Investigating Byzantine Failure

I was at the airshow watching a C-17 Globemaster do its thing and the guy giving the spiel says how it is a completely fly-by-wire system, with quadruple redundancy. I thought to myself "that's a lot of redundancy" as it zoomed overhead.

As it happened, we were talking about the Byzantine generals on Thursday, and it finally sunk in.

The Byzantine Generals is a description of coming to consensus in a distributed system. The original paper gets pretty hairy, but the results are worth remembering.

The problem states there are a number of generals deciding if they should attack the enemy. Communication between the generals is considered secure (in the simplest case) but the alliance of all the generals is unknown. Loyal generals obviously tell the truth, but a dis-loyal general can either lie or tell the truth. A majority of the generals must concur; divided they can not defeat the enemy.

The implications for a distributed system are fairly clear. Reliable communication might be as simple as TCP/IP, and although computers aren't going to lie they may be faulty and not telling you the right thing. If that involves the difference between being above a mountain or flying into it, you want to be sure you get it right.

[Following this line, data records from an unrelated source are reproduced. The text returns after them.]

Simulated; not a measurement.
{"formula": "Ga4HCl6", "space_group": "Pmn2_1", "property": "band gap under pressure", "method": {"name": "r²SCAN+rVV10, from cells of slightly less and more volume with the shape and atoms relaxed, at 0 K", "program": "dft", "known_error": "In our tests of r²SCAN on nine mostly stiff crystals without moments, the gap's dE/d ln V was on average 1.0 eV from the measured one and its dE/dP 7 meV per GPa, though a soft crystal's error per GPa can be many times that."}, "notes": ["The remaining notes are on the crystal's structure and ground state.", "The gap of a halide in r²SCAN+rVV10 is typically 25 to 35% too narrow, by our tests."], "structure": {"cell": {"a": 14.084, "b": 9.263, "c": 7.969}, "sites": [["Ga", "2a", 0, 0.015, 0], ["Ga", "2a", 0, 0.074, 0.2929], ["Ga", "2a", 0, 0.4299, 0.032], ["Ga", "2a", 0, 0.75, 0.6188], ["Ga", "4b", 0.227, 0.1749, 0.6888], ["Ga", "4b", 0.2264, 0.4044, 0.3006], ["H", "4b", 0.2197, 0.3338, 0.4755], ["Cl", "2a", 0, 0.1813, 0.7973], ["Cl", "2a", 0, 0.2983, 0.3872], ["Cl", "4b", 0.1247, 0.9709, 0.4261], ["Cl", "4b", 0.124, 0.8778, 0.9172], ["Cl", "4b", 0.1288, 0.5118, 0.7375], ["Cl", "4b", 0.1361, 0.601, 0.2663], ["Cl", "4b", 0.1914, 0.2587, 0.0888]], "relaxed_in": "r²SCAN+rVV10", "starting_structure": "a calculated one from the Materials Project"}, "values": {"gap_slope_with_pressure_meV_per_GPa": -138, "gap_slope_with_log_volume_eV": 2.29, "least_direct_gap_slope_with_log_volume_eV": 2.18, "hydrostatic_bulk_modulus_GPa": 16.6}, "ground_state": {"method": "r²SCAN+rVV10", "program": "dft", "energy_above_hull_meV_per_atom": 35, "band_gap_eV": 3.59, "magnetic_order": "none"}, "notes_on_the_results": {"notes": ["With 2% less and more volume (steps of 0.02 in ln V), and the shape and atoms relaxed, the pressure changes by +0.36 and −0.31 GPa, which is a bulk modulus of 16.6 GPa. Each 1% of volume changes a by 0.25%, b by 0.42% and c by 0.33%.", "The r²SCAN+rVV10 gap changes by −46 meV when squeezed and by +45 meV when stretched, so dE/d ln V is 2.29 eV and dE/dP is −137.9 meV per GPa.", "The least direct gap changes by −44 meV when squeezed and by +43 meV when stretched, so its dE/d ln V is 2.18 eV and its dE/dP is −131.1 meV per GPa."]}, "run_times": {"this_property": ["r²SCAN+rVV10 relaxation in a fixed cell, 8 runs (44 atoms, 36 k-points): from 39 s (1 step) to 3.5 min (7 steps) on 16 vCPUs, summing to 15 min.", "r²SCAN+rVV10 single point with band energies, 3 runs (44 atoms, 12 k-points, bands at 22 k-points): 38 to 61 s each on 16 vCPUs (Intel Xeon), summing to 2.3 min.", "Together these used 4.6 vCPU-hours."]}}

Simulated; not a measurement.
{"formula": "Cs6CaCl8", "space_group": "R-3", "property": "band gap", "method": {"name": "HSE06, without phonons or spin–orbit coupling, but for the values that name the coupling", "program": "dft"}, "notes": ["Coordinates of k are in the reciprocal axes of the conventional cell."], "structure": {"cell": {"a": 9.832, "c": 19.761}, "sites": [["Cs", "18f", 0.0192, 0.4121, 0.9156], ["Ca", "3a", 0, 0, 0], ["Cl", "6c", 0, 0, 0.3461], ["Cl", "18f", 0.0084, 0.2363, 0.078]], "relaxed_in": "r²SCAN+rVV10", "starting_structure": "a calculated one from the Alexandria database"}, "values": {"band_gap_eV": 6.15, "gap_type": "indirect", "valence_top_at": "zone-boundary point k = (0, 0, 1.5)", "conduction_bottom_at": "Γ", "least_direct_gap_eV": 6.21, "least_direct_gap_at": "Γ", "band_gap_with_spin_orbit_eV": 6.09}, "ground_state": {"method": "r²SCAN+rVV10", "program": "dft", "energy_above_hull_meV_per_atom": 38, "band_gap_eV": 5.34, "magnetic_order": "none"}, "notes_on_the_results": {"notes": ["The gap with spin–orbit coupling is HSE06's, less the 0.06 eV that the coupling takes from the gap in r²SCAN on this structure."], "on_the_method": {"known_error": "In our tests on 19 halides to which it gave over 6 eV, HSE06 was 2 eV narrower than the measured gap on average."}}, "run_times": {"this_property": ["HSE06 single point with band energies (15 atoms, 16 k-points, bands at 2 k-points): 22 s on 16 vCPUs (AMD EPYC).", "r²SCAN single point, 2 runs (15 atoms): 6 s (3×3×3 k-mesh) and 13 s (80 k-points) on 4 vCPUs (AMD EPYC).", "r²SCAN single point with band energies (15 atoms, 3×3×3 k-mesh, bands at 43 k-points): 13 s on 16 vCPUs (AMD EPYC).", "r²SCAN single point with band energies (15 atoms, 3×3×3 k-mesh, bands at 13 k-points): 16 s on 4 vCPUs (Intel Xeon).", "r²SCAN+SOC single point with band energies (15 atoms, 3×3×3 k-mesh, with a search for the band edges over many further k-points): 10 s on 16 vCPUs (AMD EPYC).", "Together these used 14 vCPU-minutes.", "Of these, the runs added for a study of the band edges with spin–orbit coupling (methods run: r²SCAN, r²SCAN+SOC) used 8.5 vCPU-minutes.", "A calculation may also rest on runs that weren't added for it."]}}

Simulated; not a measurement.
{"formula": "Al2Ge2O7", "space_group": "C2/m", "property": "Bader charges", "method": {"name": "r²SCAN, with Bader's analysis of the density", "program": "our DFT code", "known_error": "In our tests on over 100 crystals, our DFT code's and VASP's mean charges of an element differed by 0.01 e in the median, and by about 0.3 e at most, in perchlorates, where our DFT code's match a calculation with all the electrons."}, "notes": ["Sites are numbered by element in the order of the structure's list, and are given only where an element's atoms differ by 0.05 e or more.", "A Bader charge is not an oxidation state: in a salt it's usually smaller, and in an alloy it also counts how the atoms share the space.", "Our own script averages the atoms' charges, and gives any maximum of the density on a bond between two like atoms of a non-metal or metalloid to those atoms.", "The remaining notes are on the crystal's structure and ground state.", "The gap in r²SCAN is typically 20 to 30% too narrow, by our tests."], "structure": {"cell": {"a": 5.969, "b": 8.294, "c": 4.853, "beta": 102.15}, "sites": [["Al", "4g", 0, 0.3116, 0], ["Ge", "4i", 0.25, 0, 0.39], ["O", "2c", 0, 0, 0.5], ["O", "4i", 0.43, 0, 0.7416], ["O", "8j", 0.2336, 0.1797, 0.1958]], "relaxed_in": "r²SCAN", "starting_structure": "a calculated one from the Open Quantum Materials Database"}, "values": {"mean_charges_e": {"Al": 2.59, "Ge": 2.57, "O": -1.48}, "charges_of_unlike_sites_e": {"O1": -1.38, "O2": -1.49, "O3": -1.5}, "mean_basin_volumes_Å3": {"Al": 3.6, "Ge": 6.7, "O": 13.9}}, "ground_state": {"method": "r²SCAN", "program": "our DFT code", "energy_above_hull_meV_per_atom": 123, "magnetic_order": "none"}, "notes_on_the_results": {"notes": ["The remaining notes are on the crystal's structure and ground state.", "Another structure of this formula, a measured one (COD 1001676) in space group C2/c, lies 95 meV per atom below the crystal."]}, "run_times": {"this_property": ["Our DFT code, r²SCAN single point with Bader charges (11 atoms, 360 k-points): 15 s on 4 vCPUs (AMD EPYC)."]}}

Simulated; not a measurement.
{"formula": "PdCu2Al4", "space_group": "I4/mmm", "property": "orbital make-up of the electronic states", "method": {"name": "r²SCAN, with Löwdin's projections of the states", "program": "our DFT code", "known_error": "In our tests on 61 crystals, our DFT code and VASP agreed within 0.05 eV on a centre and 1 point on a share nine times in ten, but another choice of orbitals often changes a share by 10 to 60% of itself, and typically moves a centre by 0.1 eV, or by 0.3 for an early metal's d and 0.7 for a metal's p."}, "notes": ["Our DFT code projects the states on free atoms' orbitals, made orthogonal by Löwdin's method, and our own script averages over energy, so counts and shares are approximate.", "A shell's centre is the mean energy of the middle 80% of its filled states, over all its element's atoms, and its marks are the means around their 10% and 90% points. Its count includes its share of the bonds, so a formally empty shell has one too.", "Energies are from the Fermi level, and states are counted down to −12 eV, or −17 for Al 3p. A shell may have gaps between its marks, so its centre is a mean and needn't be a level. Weight in a distant band can pull a mark far out, and the centre too.", "Densities of states are of both spins, and are converged to about 5%, except beside narrow peaks and in dips. Those at the Fermi level are averaged over about 0.1 eV, so beside a steep edge they take in its tail.", "The rest of the states lies in shells that aren't named, such as most elements' outer s, or in no orbital, as between the atoms. Most metals' empty p shells aren't projected on, so their neighbours' counts and shares take in part of that weight."], "values": {"filled_shells": {"Pd 4d": {"electrons_per_atom": 9.4, "centre_eV": -4.84, "lower_mark_eV": -6.5, "upper_mark_eV": -2.8}, "Cu 3d": {"electrons_per_atom": 9.7, "centre_eV": -4.29, "lower_mark_eV": -5.4, "upper_mark_eV": -3.3}, "Al 3p": {"electrons_per_atom": 2.4, "centre_eV": -4.13, "lower_mark_eV": -8.3, "upper_mark_eV": -0.9}}, "states_at_the_fermi_level_per_eV_per_atom": 0.2, "mean_states_per_eV_per_atom_in_ranges_from_the_fermi_level": {"−1.5 to 0 eV": 0.29, "−0.3 to 0 eV": 0.21, "0 to 0.3 eV": 0.2, "0 to 1.5 eV": 0.24}, "shares_at_the_fermi_level_percent": {"Al 3p": 59, "Pd 4d": 8, "Cu 3d": 8, "the rest": 26}, "states_at_the_fermi_level_per_eV_per_atom_of_its_element": {"Pd 4d": 0.11, "Cu 3d": 0.054, "Al 3p": 0.21}}, "structure": {"cell": {"a": 5.919, "c": 5.881}, "sites": [["Pd", "2a", 0, 0, 0], ["Cu", "4c", 0, 0.5, 0], ["Al", "8f", 0.25, 0.25, 0.25]], "relaxed_in": "r²SCAN", "starting_structure": "a calculated one from the Alexandria database"}, "ground_state": {"method": "r²SCAN", "program": "our DFT code", "energy_above_hull_meV_per_atom": 84, "magnetic_order": "none"}, "notes_on_the_results": {"notes": ["Within 1.5 eV of the Fermi level the density of states, per eV and atom and averaged over about 0.1 eV, is highest (0.43) at the lower end of that range. Within 1.5 eV of the Fermi level it is lowest (0.19) at +1.30 eV."]}, "run_times": {"this_property": ["Our DFT code, r²SCAN single point with density of states (7 atoms, 9×9×9 k-mesh, 16×16×16 k-mesh for the density of states): 8 s on 16 vCPUs (AMD EPYC)."]}}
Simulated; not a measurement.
{"formula": "TaMoS4", "space_group": "Cm", "property": "Bader charges", "method": {"name": "r²SCAN+rVV10, with Bader's analysis of the density", "program": "our DFT code", "known_error": "In our tests on over 100 crystals, our DFT code's and VASP's mean charges of an element differed by 0.01 e in the median, and by about 0.3 e at most, in perchlorates, where our DFT code's match a calculation with all the electrons."}, "notes": ["Sites are numbered by element in the order of the structure's list, and are given only where an element's atoms differ by 0.05 e or more.", "A Bader charge is not an oxidation state: in a salt it's usually smaller, and in an alloy it also counts how the atoms share the space.", "Our own script averages the atoms' charges, and gives any maximum of the density on a bond between two like atoms of a non-metal or metalloid to those atoms.", "The values leave out spin–orbit coupling.", "The remaining notes are on the crystal's structure and ground state.", "With spin–orbit coupling a gap in r²SCAN+rVV10 is usually too narrow, so it needn't be nearer the real one than the gap without.", "r²SCAN+rVV10 can choose the wrong magnetic order, or give one to a crystal that really has none."], "caution": "The crystal's structure or ground state is in some doubt; see the notes after the results.", "values": {"mean_charges_e": {"Ta": 1.89, "Mo": 1.3, "S": -0.8}, "charges_of_unlike_sites_e": {"S1": -0.76, "S2": -0.84, "S3": -0.84, "S4": -0.76}, "mean_basin_volumes_Å3": {"Ta": 12.1, "Mo": 12.9, "S": 21.8}}, "structure": {"cell": {"a": 12.321, "b": 3.263, "c": 5.657, "beta": 98.88}, "sites": [["Ta", "2a", 0, 0, 0], ["Mo", "2a", 0.5001, 0, 0.4912], ["S", "2a", 0.1255, 0, 0.7007], ["S", "2a", 0.372, 0, 0.121], ["S", "2a", 0.6284, 0, 0.2073], ["S", "2a", 0.875, 0, 0.6165]], "relaxed_in": "r²SCAN+rVV10", "starting_structure": "a calculated one from the Alexandria database"}, "ground_state": {"method": "r²SCAN+rVV10", "program": "our DFT code", "energy_above_hull_meV_per_atom": 9, "magnetic_order": "antiferromagnetic"}, "notes_on_the_results": {"notes": ["The remaining notes are on the crystal's structure and ground state.", "In r²SCAN+rVV10, a gap as narrow as this crystal's is often half the real one, or less."]}, "run_times": {"this_property": ["Our DFT code, r²SCAN+rVV10 single point with Bader charges (12 atoms, 480 k-points, spin-polarised): 1.8 min on 16 vCPUs (AMD EPYC)."]}}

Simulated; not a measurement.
{"formula": "K3Ca2TcO6", "space_group": "C2/m", "property": "magnetic ground state among collinear orders", "method": {"name": "r²SCAN", "program": "dft", "known_error": "On insulators without a U in our tests, it told rightly whether a magnet has a net moment or is an antiferromagnet in 124 of 135, missed measured ordered moments by 0.4 μB on average, and gave an order to 9 of 22 that really have none. Its competing phases and elements may have used any of our builds. Put on one zero, their energies agreed within 0.13 meV per atom in nine of ten, but about one magnetic run in fifty ended in another state."}, "notes": ["The moments are spins alone, and a site's is that within a sphere whose radius is about 0.4 of its atom's shortest bond. That holds only a third to three quarters of a 4d or 5d ion's spin.", "A label such as O1 counts that element's sites, in the structure's order."], "caution": "Some of these results are doubtful; see the notes after them.", "structure": {"cell": {"a": 5.82, "b": 9.963, "c": 6.378, "beta": 108}, "sites": [["K", "2a", 0, 0, 0], ["K", "4g", 0, 0.3322, 0], ["Ca", "4h", 0, 0.1647, 0.5], ["Tc", "2d", 0, 0.5, 0.5], ["O", "4i", 0.2668, 0, 0.6889], ["O", "8j", 0.2034, 0.3575, 0.6821]], "relaxed_in": "r²SCAN", "starting_structure": "a calculated one from the Alexandria database"}, "values": {"magnetic_order": "antiferromagnetic", "kind_of_order_is_decided_in_this_method": false, "net_moment_μB_per_formula_unit": 0.0, "site_moments_μB": {"Tc": [1.14, -1.14], "O1": [0.08, -0.08], "O2": [0.04, -0.04]}, "list_of_orders": [{"order": "the ground state's order (spins opposed in none of the Tc–Tc pairs at 5.77 Å, none at 5.82 Å and all at 6.38 Å)", "energy_meV_per_magnetic_atom": -0.9}, {"order": "parallel spins", "energy_meV_per_magnetic_atom": 0}, {"order": "spins opposed in half of the Tc–Tc pairs at 5.77 Å, all at 5.82 Å and all at 6.38 Å", "energy_meV_per_magnetic_atom": 0.1}, {"order": "spins opposed in half of the Tc–Tc pairs at 5.77 Å, all at 5.82 Å and none at 6.38 Å", "energy_meV_per_magnetic_atom": 1.0}, {"order": "spins opposed in all of the Tc–Tc pairs at 5.77 Å, none at 5.82 Å and all at 6.38 Å", "energy_meV_per_magnetic_atom": 7.6}]}, "ground_state": {"method": "r²SCAN", "program": "dft", "energy_above_hull_meV_per_atom": 11}, "notes_on_the_results": {"notes": ["By their coarse meshes of k-points, the list's energies can be several meV off.", "The magnetic order is undecided, since the lowest states are too close to rank with confidence. One of them has a net moment of 2.0 μB per formula unit, and the values are for another. Spins are parallel out to 5.82 Å, and opposed in all of the Tc–Tc pairs at 6.38 Å and in all at 7.18 Å. The spins form alternating (001) layers, 6.1 Å apart.", "This is the lowest state found from eight collinear starts. The list's distances and energies, per Tc, are from rougher runs with fewer k-points, on the structure relaxed from parallel spins. With the full k-points, and relaxed only where that promised a gain, this state lies 0.9 meV per Tc below parallel spins. Relaxing this order promised next to no gain, so its structure is the one to which the parallel start relaxed. The gap depends on the order: in r²SCAN and on the same k-points, another state, with a net moment of 2.0 μB per formula unit, has a gap that is 0.16 eV narrower. In the rougher runs, an opposed order at +1.0 meV per Tc has a gap in r²SCAN that is 0.22 eV wider than parallel spins'. The list leaves out further states, from +3.3 up.", "Without a U, the gap in r²SCAN of a compound with moments on an open d shell can be several times too narrow."]}}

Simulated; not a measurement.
{"formula": "Cs2Hf2O5", "space_group": "C2/m", "property": "effective masses", "method": {"name": "r²SCAN without spin–orbit coupling or phonons, as the bare bands' conductivity masses, averaged over each edge's carriers at 300 K", "program": "The DFT code and BoltzTraP2 26.3.1", "known_error": "We have no test on bands as narrow as its holes', whose masses depend strongly on the functional, and whose real carriers often hop as small polarons, while in our tests the electrons' masses of 12 semiconductors were 8% off HSE06's."}, "notes": ["A carrier's mass is the harmonic mean over directions.", "The distance to the next band is the least at one k-point, among the states within 0.1 eV of the edge.", "The remaining notes are on the crystal's structure and ground state.", "The gap in r²SCAN is typically 20 to 30% too narrow, by our tests."], "structure": {"cell": {"a": 12.278, "b": 3.982, "c": 7.591, "beta": 99.89}, "sites": [["Cs", "4i", 0.393, 0, 0.6336], ["Hf", "4i", 0.1449, 0, 0.9136], ["O", "2a", 0, 0, 0], ["O", "4i", 0.1206, 0, 0.664], ["O", "4i", 0.3194, 0, 0.0134]], "relaxed_in": "r²SCAN", "starting_structure": "a calculated one, made by putting other elements into a structure from the Materials Project or the Crystallography Open Database and relaxing it with the learned potential PET-OMat"}, "values": {"electron_mass_mₑ": 0.45, "electron_masses_by_direction_mₑ": {"along b": 0.43, "at 26° from [101]": 0.44, "along [10−1]": 0.49}, "electron_density_of_states_mass_mₑ": 0.45, "effective_density_of_conduction_states_at_300_K_per_cm3": 7.5e+18, "conduction_bottom_at": "Γ", "distance_to_the_next_conduction_band_eV": 0.89, "hole_mass_mₑ": 4.1, "hole_masses_by_direction_mₑ": {"at 13° from the normal to the bc plane": 2.5, "at 13° from c": 3.5, "along b": 16}, "hole_density_of_states_mass_mₑ": 5.7, "effective_density_of_valence_states_at_300_K_per_cm3": 3.4e+20, "valence_top_at": "Γ", "distance_to_the_next_valence_band_eV": 0.09}, "ground_state": {"method": "r²SCAN", "program": "dft", "energy_above_hull_meV_per_atom": 39, "magnetic_order": "none"}, "run_times": {"this_property": ["r²SCAN single point with band energies (9 atoms, 60 k-points, bands at 112 k-points): 25 s on 4 vCPUs (Intel Xeon).", "r²SCAN single point with band energies, 4 runs (9 atoms, 60 k-points): from 7 s to 10 s (both of those: bands at 320 k-points) on 16 vCPUs, summing to 34 s.", "BoltzTraP2, band interpolation and Boltzmann transport (9 atoms, 5 bands, 511 irreducible k-points): 11 s on 4 vCPUs (AMD EPYC).", "Together these used 11 vCPU-minutes."]}}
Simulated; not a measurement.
{"formula": "YTa3O9", "space_group": "Pnma", "property": "Bader charges", "method": {"name": "r²SCAN, with Bader's analysis of the density", "program": "our DFT code", "known_error": "In our tests on over 100 crystals, our DFT code's and VASP's mean charges of an element differed by 0.01 e in the median, and by about 0.3 e at most, in perchlorates, where our DFT code's match a calculation with all the electrons."}, "notes": ["Sites are numbered by element in the order of the structure's list, and are given only where an element's atoms differ by 0.05 e or more.", "A Bader charge is not an oxidation state: in a salt it's usually smaller, and in an alloy it also counts how the atoms share the space.", "Our own script averages the atoms' charges, and gives any maximum of the density on a bond between two like atoms of a non-metal or metalloid to those atoms.", "The values leave out spin–orbit coupling.", "The remaining notes are on the crystal's structure and ground state.", "In a wide-gap oxide of Ti, V, Nb, Ta, Mo or W, the gap in r²SCAN is typically 0 to 15% below the measured edge of absorption, by our tests."], "caution": "The crystal's structure or ground state is in some doubt; see the notes after the results.", "structure": {"cell": {"a": 6.412, "b": 7.572, "c": 12.471}, "sites": [["Y", "4c", 0.0576, 0.25, 0.4671], ["Ta", "4a", 0, 0, 0], ["Ta", "8d", 0.1999, 0.0025, 0.7125], ["O", "4c", 0.1567, 0.25, 0.6678], ["O", "4c", 0.3009, 0.25, 0.1923], ["O", "4c", 0.4267, 0.25, 0.4719], ["O", "8d", 0.0115, 0.0465, 0.8427], ["O", "8d", 0.1088, 0.0375, 0.3316], ["O", "8d", 0.2043, 0.5311, 0.536]], "relaxed_in": "r²SCAN", "starting_structure": "a calculated one from the Alexandria database"}, "values": {"mean_charges_e": {"Y": 2.32, "Ta": 3.05, "O": -1.27}, "charges_of_unlike_sites_e": {"O1": -1.28, "O2": -1.23, "O3": -1.29, "O4": -1.26, "O5": -1.25, "O6": -1.31}, "mean_basin_volumes_Å3": {"Y": 12.3, "Ta": 8.9, "O": 12.5}}, "ground_state": {"method": "r²SCAN", "program": "our DFT code", "energy_above_hull_meV_per_atom": 13, "magnetic_order": "none"}, "notes_on_the_results": {"notes": ["The remaining notes are on the crystal's structure and ground state.", "Another structure of this formula, one from the Materials Project in space group P2_1/m, lies 12 meV per atom below the crystal."]}, "run_times": {"this_property": ["Our DFT code, r²SCAN single point with Bader charges (52 atoms, 90 k-points): 39 s on 16 vCPUs (AMD EPYC)."]}}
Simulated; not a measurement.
{"formula": "Zr3Zn", "space_group": "Pm-3n", "property": "surface energy and work function", "of": {"face": "(1 1 0)", "termination": "half a plane of Zn, with Zr at 0.97 Å beneath it as cut"}, "method": {"name": "r²SCAN on a slab", "program": "dft", "known_error": "In our r²SCAN tests, work functions were 0.2 eV too low on average and up to 0.7 (37 faces of 16 crystals), and five elements' mean surface energies within 21% of measurement; compounds' are untested."}, "notes": ["The surface stress is rough: in our test on one face of a metal, it went from 0.8 to 1.9 N/m with the mesh and the thickness.", "The cut leaves half of one plane on each side, and a face that ends in a whole plane can have very different values.", "The slab is bare and stoichiometric. A learned potential (PET-OMat) chose its cut and starting positions, from which r²SCAN relaxed it. A reconstruction may have been missed, and no other thickness was tried."], "structure": {"cell": {"a": 5.485}, "sites": [["Zr", "6c", 0.25, 0, 0.5], ["Zn", "2a", 0, 0, 0]], "relaxed_in": "r²SCAN", "starting_structure": "a calculated one from the Alexandria database", "slab": {"atoms": 24, "thickness_A": 11.6, "surface_cell": {"a": 5.49, "b": 7.76, "gamma": 90.0}}}, "values": {"surface_energy_J_per_m2": 1.9, "work_function_eV": 3.91, "tensile_surface_stress_averaged_over_directions_N_per_m": 1.4, "outer_atoms_move_out_from_slab_middle_A": {"Zn": -0.31}}, "ground_state": {"method": "r²SCAN", "program": "dft", "energy_above_hull_meV_per_atom": 37, "magnetic_order": "none"}, "notes_on_the_results": {"notes": ["The cut breaks 28.2 Zr–Zn (3.07 Å) and 23.5 Zr–Zr (2.74 to 3.36 Å) bonds per nm², for the two new faces together.", "Another cut of this face gives 1.91 J/m², as the mean of its two sides."]}, "run_times": {"this_property": ["The learned potential PET-OMat, first guess at the structure, which DFT may not use (8 atoms): 11 s on 4 vCPUs (AMD EPYC).", "The learned potential PET-OMat, screening and relaxations of candidate slabs, 3 runs (at most 112 atoms): from 38 s (1 face) to 2.5 min (8 faces) on 16 vCPUs (AMD EPYC), summing to 3.8 min.", "r²SCAN relaxation in a fixed cell, 5 runs (cell with vacuum): from 55 s (24 atoms, 49 k-points, 5 steps) to 67 s (24 atoms, 35 k-points, 6 steps) on 16 vCPUs (Intel Xeon), summing to 5.1 min.", "r²SCAN single point, 6 runs: from 19 s (16 atoms, 588 k-points) to 2.2 min (24 atoms, 100 k-points, cell with vacuum) on 16 vCPUs, summing to 6.1 min.", "r²SCAN single point, 3 runs (8 atoms): from 63 s (1,200 k-points) to 2.9 min (1,218 k-points) on 4 vCPUs (Intel Xeon), summing to 5.8 min.", "Together these used 4.4 vCPU-hours.", "These runs were for 5 cuts of its faces together."]}}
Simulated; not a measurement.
{"formula": "IrSn2", "space_group": "Fm-3m", "property": "surface energy and work function", "of": {"face": "(1 1 0)", "termination": "IrSn2, with IrSn2 at 2.25 Å beneath it as cut"}, "method": {"name": "r²SCAN on a slab", "program": "dft", "known_error": "In our r²SCAN tests, work functions were 0.2 eV too low on average and up to 0.7 (37 faces of 16 crystals), and five elements' mean surface energies within 21% of measurement; compounds' are untested."}, "notes": ["The surface stress is rough: in our test on one face of a metal, it went from 0.8 to 1.9 N/m with the mesh and the thickness.", "The cut breaks 14.0 Ir–Sn (2.76 Å) and 14.0 Sn–Sn (3.18 Å) bonds per nm², for the two new faces together.", "The slab is bare and stoichiometric. A learned potential (PET-OMat) chose its cut and starting positions, from which r²SCAN relaxed it. A reconstruction may have been missed, and no other thickness was tried.", "The values leave out spin–orbit coupling."], "caution": "The crystal's structure or ground state is in some doubt; see the notes after the results.", "structure": {"cell": {"a": 6.367}, "sites": [["Ir", "4a", 0, 0, 0], ["Sn", "8c", 0.25, 0.25, 0.25]], "relaxed_in": "r²SCAN", "starting_structure": "a measured one from the Crystallography Open Database", "slab": {"atoms": 21, "thickness_A": 15.8, "surface_cell": {"a": 4.5, "b": 6.37, "gamma": 90.0}}}, "values": {"surface_energy_J_per_m2": 1.01, "work_function_eV": 4.62, "tensile_surface_stress_averaged_over_directions_N_per_m": 1.8, "outer_atoms_move_out_from_slab_middle_A": {"Ir": -0.13, "Sn": 0.02}}, "ground_state": {"method": "r²SCAN", "program": "dft", "energy_above_hull_meV_per_atom": 0, "magnetic_order": "none"}, "notes_on_the_results": {"notes": ["Another cut of this face gives 0.97 J/m².", "The remaining notes are on the crystal's structure and ground state.", "Learned potentials relaxed some other structures of this formula and put them higher, and DFT didn't calculate them, so one may still be lower."]}, "run_times": {"this_property": ["The learned potential PET-OMat, first guess at the structure, which DFT may not use (3 atoms): 8 s on 4 vCPUs (AMD EPYC).", "The learned potential PET-OMat, screening and relaxations of candidate slabs, 3 runs (at most 112 atoms): from 29 s (1 face) to 85 s (8 faces) on 16 vCPUs, summing to 2.6 min.", "r²SCAN relaxation in a fixed cell, 5 runs (cell with vacuum): from 21 s (12 atoms, 64 k-points, 3 steps) to 7.4 min (42 atoms, 24 k-points, 4 steps) on 16 vCPUs (AMD EPYC), summing to 19 min.", "r²SCAN single point, 5 runs: from 26 s (12 atoms, 144 k-points, cell with vacuum) to 69 s (6 atoms, 1,701 k-points) on 4 vCPUs (Intel Xeon), summing to 3.8 min.", "r²SCAN single point, 5 runs: from 43 s (15 atoms, 144 k-points, cell with vacuum) to 3.6 min (42 atoms, 60 k-points, cell with vacuum) on 16 vCPUs (AMD EPYC), summing to 7.5 min.", "Together these used 7.9 vCPU-hours.", "These runs were for 5 cuts of its faces together."]}}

If there are just two of us, we can see that if one of us might be a traitor we can not decide on a course of action. If I say the height is 1000 feet and you say it is 2000 feet, there is no real way to decide who is right.

Byzantine Generals

From the picture above, we can also see that if there are three of us, with one of us possibly disloyal, we can not ensure consistency. In the first case, the loyal general knows that one might be disloyal, but can't rely on the other lieutenant being loyal because he may have seen conflicting messages, and might go either way. So he can't be sure whether it will be an attack or retreat, so the situation is hopeless.

In the other case, the general is trying to confuse matters. He knows he is disloyal, so the other two are loyal. But this means he simply puts the system into an inconsistent state, where one lieutenant might go other way. Sounds a bit like something out of an episode of 24!

The paper shows that you can reduce all problems like this to some simple rules. It describes that to handle n faulty nodes, you require:

  1. 3n+1 working nodes
  2. 2n+1 independent communication channels
  3. n+1 rounds of communication

It turns out this is a real problem in real life and in real aeroplanes; the best paper I found was "The Real Byzantine Generals", Driscol, Hall, Paulitsch, Zumsteg, Digital Avionics Systems Conference, Salt Lake City, October 2004 (via IEEExpore if you have it). It mentions how the "anthropomorphic" basis for the problem may make many think they are immune to it, which is an interesting point.

So although 4 redundant systems sounds like a lot, it's just barely enough if you want the systems to have any sort of consensus.